Having a positive impact on the lives of others is my life’s mission, and I’m most proud of the programs, opportunities, and initiatives that I’ve participated in or led that have allowed me to further that mission. I currently serve as a member of the Diversity, Equity, & Inclusion Leadership Committee at Sony Electronics, the Association of Corporate Counsel – San Diego Chapter board, and the USD Law School Board of Visitors. I have consistently mentored law students and young lawyers throughout my career, was part of the group that spearheaded the San Diego County Bar and ACC Diversity Fellowship Program in 2009, and chaired the Sony Electronics pro bono committee for 2+ years in my previous stint at the company. In addition, I served on the USD Law Alumni Board’s Diversity & Inclusion Committee in the past, and the Jackie Robinson YMCA Board for 10 years. The efforts I’ve made to engage with my professional network and community have resulted in a variety of humbling honors. In 2014, I was named one of the Association of Corporate Counsel’s Top 10 “30-Somethings.” I participated as a Legal Diversity Fellow on the Leadership Council in 2018, and in 2019, had the humbling honor of delivering the commencement address at my alma mater, USD School of Law. The San Diego Business Journal recognized me as a “Leader in Law” in 2020, and earlier this year the National Diversity Counsel recognized me as one of the most influential African Americans in Business. It’s truly humbling.

What technology are you most interested in at the moment?

There are two that I’m really interested in: autonomous driving and artificial intelligence.

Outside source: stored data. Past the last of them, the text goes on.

## CIN [Pmmn]
GW (G0W0 from r2SCAN) results
calculated lowest direct bandgap: 7.405 eV

## S₄ScTa [P2/m], (100) plane strained biaxially by +1.6%
LDA results
remark: doubtful: the gap is so narrow that the bands may be crossed or inverted
calculated lowest direct bandgap: 0.265 eV

## C6N4 [Pm-3m]
rev-vdW-DF2 results
calculated lowest direct bandgap: 3.145 eV

## BiRb₂S₄Y [P2/m]
HSE06 results
calculated lowest direct bandgap: 2.973 eV

## Ag₂CdGeSe₃Te [Cm]
HSE06 results
calculated lowest direct bandgap: 0.755 eV

## C₇H₅Br₂NO₂ [P-1], uniaxially strained by +2% along [010]
optB88-vdW results
calculated lowest direct bandgap: 2.735 eV

## AlAuCd₂Te₄ [I-42m]
AM05 results
calculated lowest direct bandgap: 0.494 eV

## BeHg₂SeTe₂ [Imm2]
HSE06 results
calculated lowest direct bandgap: 0.793 eV

## Sb₃ScSe₆ [R-3m]
HSE06 results
calculated lowest direct bandgap: 0.377 eV

## magnesium polonide (MgPo) [F-43m]
SCAN+rVV10 results
calculated lowest direct bandgap: 1.565 eV

## lead monoxide (PbO) [F-43m]
HSE06 results
calculated lowest direct bandgap: 1.233 eV
measured: PbO (P4/nmm): smallest direct gap 2.84 eV (300 K, optical absorption)

## Cd₂Mg₃Te₆Zn [P-4m2], uniaxially strained by +0.5% along [001]
HSE12s results
calculated lowest direct bandgap: 2.386 eV

## NNbO₂Pb [P4/mmm], external pressure of 6 GPa
mBJ results
calculated lowest direct bandgap: 0.347 eV

## O₁₀Sr₄Zr₃ [I4/mmm], uniaxially strained by +3% along [100]
HSE06 results
calculated lowest direct bandgap: 5.028 eV
E_strain: 9.895 meV per atom
uniaxial stress (+ tensile, − compressive): 7.077 GPa

## C₁₀H₁₈Br₂N₄S₂Sn [P-1], external pressure of 1 GPa
HSE06+D3(BJ) results
calculated lowest direct bandgap: 4.575 eV

## Ac₂HfN₂Te₂ [I4/mmm]
revPBE0 results
calculated lowest direct bandgap: 2.208 eV
50th-percentile optical transition energy: 6.191 eV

Self-driving cars present a nervous proposition to many because we have to relinquish some control to benefit from it, but I think the benefits it presents – from safety to convenience – are incredible. I’m excited to see how it continues to develop, along with the variety of technologies being incorporated to make the space an everyday reality. And the applications for A.I. are vast – from enhancing our TV watching experience, to the way we use our cameras, to how we find and consume information. It’s already an incredibly powerful engine for much of the tech we use in our everyday lives, but the way it will be used in the future will make it an integral part of our lives. A.I. has come far, but it is still in its infancy. Because of the influence A.I. is expected to play in tech and our lives in the future, the growth and maturity of “good” A.I. is critical, and I’m intrigued by the way it is, can, and will be used.

Any additional thoughts you’d like to share?

As Jackie Robinson said, “A life is not important except in the impact it has on other lives.” I firmly believe that success is defined to the extent to which we can have a positive impact on the lives of others. We have an incredible opportunity in the consumer tech space to have a real and positive impact – at work, home, and in our communities. So be positive in all you do, be kind when doing it, and do it all while being your own unique “you.” As a final note, I’m genuinely appreciative for this recognition, for the platform it creates, and for the opportunity it presents to have a positive impact on others.